Developers are friends, not food

Anna Scantlin
Contributing Editor from  Kansas City, MO
| February 8, 2014

If you haven't heard the news by now, by tomorrow evening you'll probably have one or twenty updates from your friends on your preferred social network upset, or perhaps happy, about the fact that the popular app, Flappy Bird, will be removed within 22 hours of the developer posting his tweet earlier today confirming he was doing so. As you can probably guess, there was an uproared response from all corners of the Internet regarding this move. And, to be fair, it is sort of a perplexing situation. At this point, Flappy Bird is the #1 free game on both iOS and Android, with a (previously planned) Windows Phone version supposedly ready for launch soon.

Flappy Bird, as a game, is about as simple as a mobile game ought to be. The only movement you can do is tap the screen to get the flappy bird to fly upwards, or let go to make him fly downwards. However, the difficulty level of the game is said to be quite high, which might be why there is such a draw to the simply designed (although Mario-esque) and simple mechanics. One man created the game and released it for free on iOS and Android. The game quickly became a hit sensation with both markets. To be quite honest, I've heard more about Flappy Bird in my news feeds than I ever did about Angry Birds.

When I first heard that Flappy Bird was being taken down, I decided to investigate. I had read a little bit previously about the lad who developed the game, and from what I gather he seemed rather surprised that his game ever garnered as much attention as it did. And, as much of a pleasant surprise as making $50,000 a day would be, it doesn't come without the troubles of being a developer. The result of so much attention? Simply put, the negative feedback is weighing in on his personal life to the point where no amount of money could make him want to keep the game on the market, so he's taking it down.

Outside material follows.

Compound	Symmetry	Case	Method	Result
YRu3AlSn	P-6m2, no. 187	-	HISS	density of states within about 0.4 eV of the Fermi level 0.517 states/eV per atom
La2GeCl2	R-3m, no. 166	+2.4% biaxial strain in the (0001) plane	r²SCAN+D3(BJ)	mean electron mass 0.48 electron masses
Ni2Pd4Ge3	Amm2	-1% biaxial strain in the (001) plane	r²SCAN	lattice constant a 3.139 Å; lattice constant b 11.74 Å; lattice constant c 6.841 Å; density 10.03 g/cm³; mean distance to the nearest neighbour 2.470 Å; shortest distance from Ni to its first shell of neighbours 2.570 Å
Al3S2	R-3m, no. 166	-	HSE03	density of states within about 0.2 eV of the Fermi level 0.326 states/eV per atom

Some think it's a ploy to get more people to download the game just so he can change his mind about it later, or perhaps just to make as much money as he possibly can before shutting down the whole thing, but his thoughts regarding all of the negative, hateful feedback aren't unwarranted. Coming from the position I am in, even Internet threats and harsh criticism can indeed weigh on your feelings, even if you don't know the person saying things personally. In my position it's a little more understandable because I write op-eds for a living, and when somebody strongly opposes your opinion they're probably going to seek you out to tell you how they really feel. I expect that, so it's not that big of a deal to me. Where I can see it going wrong is when you try to create a chill, basic video game for people and it unexpectly gets popular, resulting in a furious downpour of acid fire hate-rain.

So it seems like a good opportunity to remind everybody that developers are friends, not food. These guys and gals make it so that our smartphone experience is fun and always expanding. That being said, they're bound to have snags and bugs in them. There is a right and a wrong way to approach a developer to fix mistakes. The right way is to provide what is called "constructive criticism", which is a term that means you're trying to be helpful while letting them know about the mistakes you noticed. The wrong way is just to take the one-way train to Attack Town where you're providing nothing constructive at all, and instead are telling the developer expletives about his game, his life, and while you're at it you might as well throw in a couple of "yo' mamas" if you really want to bring it home. But don't do that. This kills the developer. We don't want that.

The developer making the decision to take down Flappy Bird is a rare occasion, that's true. There aren't a lot of people who are willing to give up $50,000 a day just for some peace of mind, but in the end the message is the same. A few bad apples really can spoil the bunch for some people, and while I'm not saying that this type of thing won't happen again because of this (it will) it just seems like a good time to remind everybody that there is a polite way of letting your developers know that you've found a bug, or if you have a request for something you would like to see implemented in an application later. These people are here to try and make our smartphone experience fun and organized, and that ratings system can be brutal if the wrong person gets their hands on it. Just remember to keep it professional. Give 'em a hug and send them a bundt cake or something to let them know you care a little bit.